Predicting Auction Sale Price using the kaggle bulldozer auction sales data: Modeling with Ensembles vs Neural Network

Overview

Predicting Auction Sale Price using the kaggle bulldozer auction sales data: Modeling with Ensembles vs Neural Network

The performances of tree ensembles and neural networks on structured data are evaluated. In addition, the effectiveness of combining neural network and decision trees (such as random trees, histogram based gradient boosting, and xgboost) is investigated. Covariant shift, Random forest's inability to extrapolate, and data leakage are investigated.

A simple 2-layer Neural network outperformed xgboost, followed by random forests. The worst performance based on RMSE was obtained from the histogram based gradient boosting regressor.
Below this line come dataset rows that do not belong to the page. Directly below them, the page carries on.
Simulation summary

With r²SCAN, we obtain for Sr2BiTaO6 in R3 a formation enthalpy of -2.75 eV/atom.
With r²SCAN, we obtain for CsCl-type MgPd a formation enthalpy of -0.72 eV/atom.
With r²SCAN, we obtain for tetragonal ZrGa₂ in I4₁/amd a formation enthalpy of -0.61 eV/atom.
Calculations on rhombohedral Ti₃Al₂N₂ in R3̄m with r2SCAN+rVV10 yield a formation enthalpy of -1.30 eV/atom.
With r2SCAN+rVV10, we obtain for LiBiOCl2 in P4/nmm a formation enthalpy of -1.69 eV/atom.
Calculations on rhombohedral CoV₂O₇ in R3̄ with r2SCAN+U yield a formation enthalpy of -1.80 eV/atom.
With r²SCAN, we obtain for rhombohedral MgNi₂In₂Sn in R3m a formation enthalpy of -0.20 eV/atom.
Calculations on trigonal PdAuSb₂ in P3̄m1 with r²SCAN yield a formation enthalpy of -0.23 eV/atom.
With r²SCAN, we obtain for tetragonal Zn₆S₅ in I4̄m2 a formation enthalpy of -0.80 eV/atom.
With r²SCAN, we obtain for TlGdO2 in R-3m a formation enthalpy of -2.47 eV/atom.
With r²SCAN, we obtain for hexagonal Ba₄Al₂Hf₂O₁₁ in P6₃/mmc a formation enthalpy of -3.41 eV/atom.
Calculations on orthorhombic Na₂ThAs₂ in Pnma with r²SCAN yield a formation enthalpy of -0.92 eV/atom.
Calculations on rhombohedral Si₅₁Se in R3 with r²SCAN yield a formation enthalpy of 0.03 eV/atom.
With r²SCAN, we obtain for trigonal Ba₃Sr₂Nb₄O₁₅ in P3̄m1 a formation enthalpy of -3.21 eV/atom.
Calculations on hexagonal PbCuI₃ in P6₃mc with r2SCAN+rVV10 yield a formation enthalpy of -0.47 eV/atom.
Measurements on CdSO4 (Pmn21) find a formation enthalpy of -933.4 kJ/mol (single crystal, 298 K). With r²SCAN, we obtain for α-CdSO₄ a formation enthalpy of -1.53 eV/atom.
Computed values

K3TaSeTe3 (space group R3m); hybrid DFT (HSE06); volume: 38.7 Å³ per atom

Overall, the best rmse (0.220194)--about 4.04% improvement over the kaggle's leaderboard first place score -- was obtained by taking the average of the predictions by the neural network and xgboost regressor.

Key takeaways:

  1. Always start with a baseline

  2. Random forests are generally bad at extrapolating, hence, if there is a shift in the domain between the training input and the validation (or test) inputs, then the random forest model will perform rather poorly on the validation set(or test set).

rf_failure

The red portion of the plot above shows the extrapolation problem. The random forest was trained on the first 70% of the data and used to make predictions on thr full data including the last 30%. It fails because there is an obvious linear trend it was unable to properly capture. Moreover, the predictions by random forests are confined within the range of the training input labels, since random forests make predictions by taking the average of previously observed data. Hence, when the input for prediction is

  1. To improve the performance of random forests, you could attempt to find the columns or features on which the training and validation sets differ the most. You may drop the ones that least impacts the accuracy of the model. To achieve this, I trained a random forest that can tell if a given input is from a training set or validation set. This helped me determine if a validation set has the same or similar distribution as the training set. Lastly, I computed the feature importances. The feature importances for this model revealed the degree of dissimilarity of the features between the training and validation sets. The features with high feature importances are the most dissimilar between the sets. salesID and machineID were significantly different between the sets but impacts RMSE the least, hence they were dropped. Other common approaches taken to improve performance include: finding and removing the redundant features by making similarity plot (shown below), choosing more recent data for both the training and the validation sets.

similarity plot

  1. For forecasting tasks (time dependent targets), the validation set should not be arbitrarily chosen i.e train_test_split may not be your best option for splitting the data. Since you are looking to make predictions on future sales, your validation set should contain more recent data, so that if your model is able to do well on the validation set, then, you can be more confident about its predictions in the future.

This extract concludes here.